- _ACTIVITY_
Answer these questions from the text on the keyring NULL pointer fix.
(a) Which function passes a NULL object to assoc_array_insert()?
(b) When the test commands are run, the addition of which keyring causes an oops?
(c) At what address does the BUG line report the kernel NULL pointer dereference?

─── SUPPLIED PASSAGE ───

However, __key_link_begin() passes a NULL object to assoc_array_insert() with
the intention of supplying the correct pointer later before we commit the
change. This means that keyring_diff_objects() is given a NULL pointer as one
of its arguments which it does not expect. This results in an oops like the
attached.
With the previous patch to fix the keyring hash function, this can be forced
much more easily by creating a keyring and only adding keyrings to it. Add any
other sort of key and a different insertion path is taken - all 16+1 objects
must want to cluster in the same node slot.
This can be tested by:
r=`keyctl newring sandbox @s`
for ((i=0; i<=16; i++)); do keyctl newring ring$i $r; done
This should work fine, but oopses when the 17th keyring is added.
Since ops->diff_objects() is always called with the first pointer pointing to
the object to be inserted (ie. the NULL pointer), we can fix the problem by
changing the to-be-inserted object pointer to point to the index key passed
into assoc_array_insert() instead.
Whilst we're at it, we also switch the arguments so that they are the same as
for ->compare_object().
BUG: unable to handle kernel NULL pointer dereference at 0000000000000088
IP: [<ffffffff81191ee4>] hash_key_type_and_desc+0x18/0xb0
...
RIP: 0010:[<ffffffff81191ee4>] hash_key_type_and_desc+0x18/0xb0
...

─── DATA BLOCK ───

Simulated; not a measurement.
{"material": "amorphous Sn₆₂In₃₈ oxide", "nominal_atomic_percent": {"In": 13.52, "O": 64.41, "Sn": 22.06}, "how_its_cells_were_made": "The learned potential PET-MAD-S 1.6 cooled 6 melts of about 103 atoms (starting temperature 3400 to 3700 K) at 75 to 82 K/ps, with its pressure corrected to DFT's, to 45% of their starting temperature, and then to 300 K in a few ps. VASP, in r²SCAN+rVV10 without spin, then relaxed each glass's atoms and volume at 0 K. Springs kept the hot anions from pairing. So fast a quench leaves more disorder than a real glass has, and the composition may really crystallise or unmix.", "cell": "Number 4 of 6. One cell's values scatter about the glass's.", "atoms_in_the_cell": {"In": 14, "O": 65, "Sn": 22}, "structure": {"method": "A learned potential's quench, last relaxed in r²SCAN+rVV10 by our DFT code.", "cubic_cell_side_angstrom": 10.831, "positions_angstrom": {"In": [[5.74, 8.05, 8.33], [0.2, 5.82, 1.18], [9.63, 9.02, 1.87], [4.3, 2.17, 4.29], [0.33, 3.25, 9.47], [0.14, 7.28, 4.2], [8.59, 0.77, 10.57], [7.45, 3.71, 8.71], [8.28, 9.79, 4.61], [2.98, 8.3, 0.86], [5.13, 5.58, 6.15], [3.52, 2.93, 1.01], [6.37, 8.8, 0.83], [1.65, 0.19, 8.04]], "O": [[5.46, 10.18, 8.13], [1.41, 6.6, 7.59], [6.06, 1.9, 8.88], [9.04, 5.61, 0.48], [1.22, 3.28, 5.3], [1.24, 5.65, 3.09], [7.09, 8.1, 4.06], [2.63, 4.22, 7.88], [8.2, 0.25, 8.6], [3.38, 1.27, 8.67], [9.16, 8.33, 5.99], [9.34, 6.96, 2.89], [0.96, 0.57, 5.87], [6.52, 0.15, 0.26], [2.6, 3.32, 2.94], [6.52, 10.34, 5.83], [4.17, 3.93, 10.06], [4.66, 9.07, 10.47], [6.37, 6.81, 9.93], [5.33, 6.19, 4.1], [4.4, 8.51, 5.51], [5.02, 2.02, 2.36], [8.12, 1.85, 1.51], [2.09, 9.87, 2.15], [0.17, 9.49, 8.11], [5.35, 9.74, 2.47], [7.71, 5.21, 5.19], [6.55, 6.98, 6.7], [7.95, 2.7, 6.73], [7.62, 4.29, 2.83], [10.6, 3.83, 7.45], [2.96, 9.61, 7.29], [8.02, 10.29, 2.62], [3.62, 0.88, 0.55], [3.74, 6.41, 0.01], [7.94, 8.31, 8.4], [10.34, 5.94, 5.68], [3.47, 7.39, 2.72], [4.92, 1.63, 6.45], [1.8, 10.28, 10.1], [10.36, 3.86, 1.89], [2.18, 7.85, 9.75], [8.45, 5.5, 8.33], [6.33, 6.82, 1.71], [1.41, 2.4, 0.27], [5.68, 4.26, 7.64], [0.52, 7.92, 1.09], [6.76, 1.7, 4.25], [1.6, 8.56, 5.0], [2.68, 6.01, 5.37], [10.24, 7.23, 9.38], [9.02, 0.31, 6.16], [0.08, 1.47, 8.31], [9.72, 2.65, 4.53], [4.04, 6.83, 7.77], [3.41, 0.25, 4.58], [10.31, 10.52, 0.39], [1.15, 5.02, 10.28], [10.4, 9.46, 3.75], [8.33, 8.53, 0.32], [4.48, 4.63, 1.91], [6.83, 4.12, 10.75], [4.29, 4.07, 4.92], [0.84, 1.18, 2.88], [9.09, 2.87, 10.02]], "Sn": [[9.16, 9.63, 7.56], [10.45, 2.01, 6.38], [2.66, 7.78, 6.5], [4.77, 0.22, 9.89], [0.45, 8.75, 9.99], [3.37, 5.34, 3.45], [1.43, 10.43, 4.1], [8.49, 3.75, 1.04], [5.08, 8.17, 3.67], [2.62, 5.95, 9.22], [1.16, 4.93, 6.46], [6.54, 0.8, 2.31], [7.84, 3.27, 4.65], [0.64, 3.16, 3.37], [8.51, 6.5, 6.61], [4.28, 2.99, 8.24], [6.91, 0.99, 7.16], [5.41, 5.46, 0.36], [4.46, 10.43, 6.22], [1.5, 0.53, 0.92], [8.41, 6.9, 9.89], [7.45, 6.26, 3.32]]}}, "density": {"method": "The volume that VASP's r²SCAN+rVV10 gave after the learned potential's quench.", "known_error": "It was 4% from the measured density (root mean square) in 45 oxide glasses and dense films.", "g_per_cm3": 6.87}, "thermal_conductivity": {"method": "Calculated by the harmonic theory of Allen and Feldman, in r²SCAN+rVV10 without spin, by our plane-wave PAW DFT code. That relaxed the cell's atoms again at its volume, to 0.003 eV/Å, and found its force constants by perturbation theory, at 500 eV and Γ. They were interpolated to 4×4×4 wavevectors, with the long-ranged forces of the Born charges. A mode's diffusivity sums its couplings to the others by the heat flux, and we gave that sum's delta function a Gaussian's standard deviation of 1.1 meV, which is four spacings of the lower half of the modes. The modes have Bose–Einstein statistics, and the structure is frozen at every temperature. Anharmonicity, the long free paths of sound waves, any electrons' heat and a film's interfaces are left out.", "known_error": "It usually reads low, and it failed its check on films. For about 55 bulk oxide glasses at room temperature, it gave a median 0.8 of the measured value, and 0.65 to 1.1 for eight in ten. About a quarter of those were measured as diffusivities, which we multiplied by our own heat capacities. For 19 oxide and nitride films the median was 0.8 too, but that range was 0.5 to 1.6, and it predicted the changes between one laboratory's films no better than assuming none. In–Zn and In–Ga–Zn oxides read 0.45 to 0.75, and no oxide of Hf or Zr could be checked. Other temperatures are nearly unchecked, and the cold values can be much lower still, as Si₃N₄'s was at 100 K.", "at_300_k_w_per_m_k": 0.862, "along_x_y_and_z_at_300_k_w_per_m_k": [0.792, 0.899, 0.895], "by_temperature_w_per_m_k": {"100 K": 0.467, "150 K": 0.623, "200 K": 0.732, "250 K": 0.809, "300 K": 0.862, "400 K": 0.927, "500 K": 0.963, "600 K": 0.984}}, "dielectric_response": {"method": "Perturbation theory in r²SCAN+rVV10 by our DFT code, on a shifted 2×2×2 mesh, with the ions' part from the harmonic modes at Γ. One soft mode can dominate that part in a cell.", "known_error": "These weren't themselves checked against measurements. In 356 oxide cells both constants were a median 2% above those of a method in VASP, whose static constant erred by about 25% against measured oxides. That one was 1.6 to 1.8 times too high for five of nine films with much La or Zr, and only 0.4 to 0.6 of the four highest measured constants, those of Nb₂O₅, SrTa₂O₆, LaLuO₃ and a bismuth borate.", "electronic_dielectric_constant": 4.49, "static_dielectric_constant": 20.1, "mean_born_charges_e": {"In": 3.4, "O": -2.13, "Sn": 4.13}}, "run_times": ["r²SCAN+rVV10 relaxation, perturbation theory with a field and Allen–Feldman sums in our DFT code (101 atoms): 805 s on 16 vCPUs (AMD EPYC)."]}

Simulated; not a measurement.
{"formula": "V2RuGa", "space_group": "F-43m", "property": "relaxed structure and formation energy", "method": {"name": "r²SCAN", "program": "dft", "known_error": "On magnetic metals in our tests, it missed measured formation enthalpies by 0.08 eV per atom and volumes by 2% on average. Its competing phases and elements may have used any of our builds. Put on one zero, their energies agreed within 0.13 meV per atom in nine of ten, but about one magnetic run in fifty ended in another state."}, "notes": ["A learned potential took the relaxation's first steps, and DFT finished it. No distortion of lower symmetry was looked for, except any that an order of spins or orbitals brings, so the crystal may be unstable against one.", "The hull is built from a list of measured and predicted phases of these elements, in the same method. Most of those were relaxed by a learned potential and then loosely by DFT, which in a few left the potential's cell as it was.", "In our tests the cohesive energies of 22 transition metals missed by 0.4 eV per atom on average, and a compound carries its elements' errors in proportion.", "The states at the Fermi level are averaged over about 0.1 eV.", "A label such as V1 counts that element's sites, in the structure's order.", "The formation energy is relative to bcc V, hcp Ru and α-Ga.", "Our list of phases has no other structure of this formula, so none was compared.", "r²SCAN can give a metal moments that are too large, or that the real one lacks, and can choose the wrong order.", "r²SCAN's large moments on V made several metals' volumes over 5% too large in our tests."], "structure": {"cell": {"a": 6.029}, "sites": [["V", "4a", 0, 0, 0], ["V", "4c", 0.25, 0.25, 0.25], ["Ru", "4b", 0.5, 0.5, 0.5], ["Ga", "4d", 0.75, 0.75, 0.75]], "relaxed_in": "r²SCAN", "before_relaxation": {"source": "a calculated one from the Open Quantum Materials Database", "space_group": "F-43m", "cell": {"a": 6.012}, "sites": [["V", "4a", 0, 0, 0], ["V", "4c", 0.25, 0.25, 0.25], ["Ru", "4b", 0.5, 0.5, 0.5], ["Ga", "4d", 0.75, 0.75, 0.75]]}}, "values": {"formation_energy_eV_per_atom": -0.414, "energy_above_hull_meV_per_atom": 13, "cohesive_energy_eV_per_atom": 5.03, "band_gap_eV": 0.0, "states_at_fermi_level_per_eV_per_atom": 0.34, "unenhanced_sommerfeld_coefficient_mJ_per_K2_per_mol_of_atoms": 0.8, "density_g_per_cm3": 8.26, "volume_Å3_per_atom": 13.7, "magnetic_order": "ferromagnetic", "kind_of_order_is_decided_in_this_method": true, "net_moment_μB_per_formula_unit": 2.75, "dimensions_of_bonding": 3, "is_polar": false, "nearest_neighbours_Å": {"V–Ga": 2.61, "V–Ru": 2.61, "V–V": 2.61}, "neighbours": {"V1": "4 V at 2.61 Å, 4 Ga at 2.61 Å and 6 Ru at 3.01 Å", "V2": "4 V at 2.61 Å, 4 Ru at 2.61 Å and 6 Ga at 3.01 Å", "Ru": "10 V (4 at 2.61 and 6 at 3.01 Å) and 4 Ga at 2.61 Å", "Ga": "10 V (4 at 2.61 and 6 at 3.01 Å) and 4 Ru at 2.61 Å"}, "lowest_mixture_of_other_formulas": [{"formula": "V5RuGa2", "space_group": "P-4m2", "share_of_atoms": 0.667, "formation_energy_eV_per_atom": -0.364, "structure_is_by_analogy": true}, {"formula": "Ru2VGa", "space_group": "Fm-3m", "share_of_atoms": 0.333, "formation_energy_eV_per_atom": -0.554, "structure_is_from": "the Materials Project"}], "energy_above_that_mixture_meV_per_atom": 13}, "run_times": {"relaxation_and_ground_state": ["The learned potential PET-OMat, first guess at the structure, which DFT may not use (4 atoms): 8 s on 4 vCPUs (Intel Xeon).", "r²SCAN single point, 10 runs: from 4 s (4 atoms, 9×9×9 k-mesh, light settings) to 31 s (16 atoms, 256 k-points, spin-polarised, light settings) on 4 vCPUs, summing to 1.8 min.", "r²SCAN single point, 6 runs (spin-polarised): from 7 s (16 atoms, 256 k-points, light settings) to 62 s (16 atoms, 1,024 k-points) on 16 vCPUs, summing to 2.3 min.", "r²SCAN relaxation (4 atoms, 9×9×9 k-mesh, spin-polarised, 4 steps): 13 s on 4 vCPUs (Intel Xeon).", "r²SCAN relaxation, 3 runs (spin-polarised): from 7 s (4 atoms, 16×16×16 k-mesh, 4 steps) to 24 s (16 atoms, 196 k-points, 5 steps) on 16 vCPUs, summing to 38 s.", "r²SCAN single point with band energies, 3 runs (4 atoms, 16×16×16 k-mesh, spin-polarised): from 19 s (bands at 19 k-points) to 29 s (bands at 145 k-points) on 4 vCPUs (Intel Xeon), summing to 72 s.", "Together these used 60 vCPU-minutes."]}}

───

- _PROBLEM SOLUTION_
(a) __key_link_begin()
(b) The 17th keyring
(c) 0000000000000088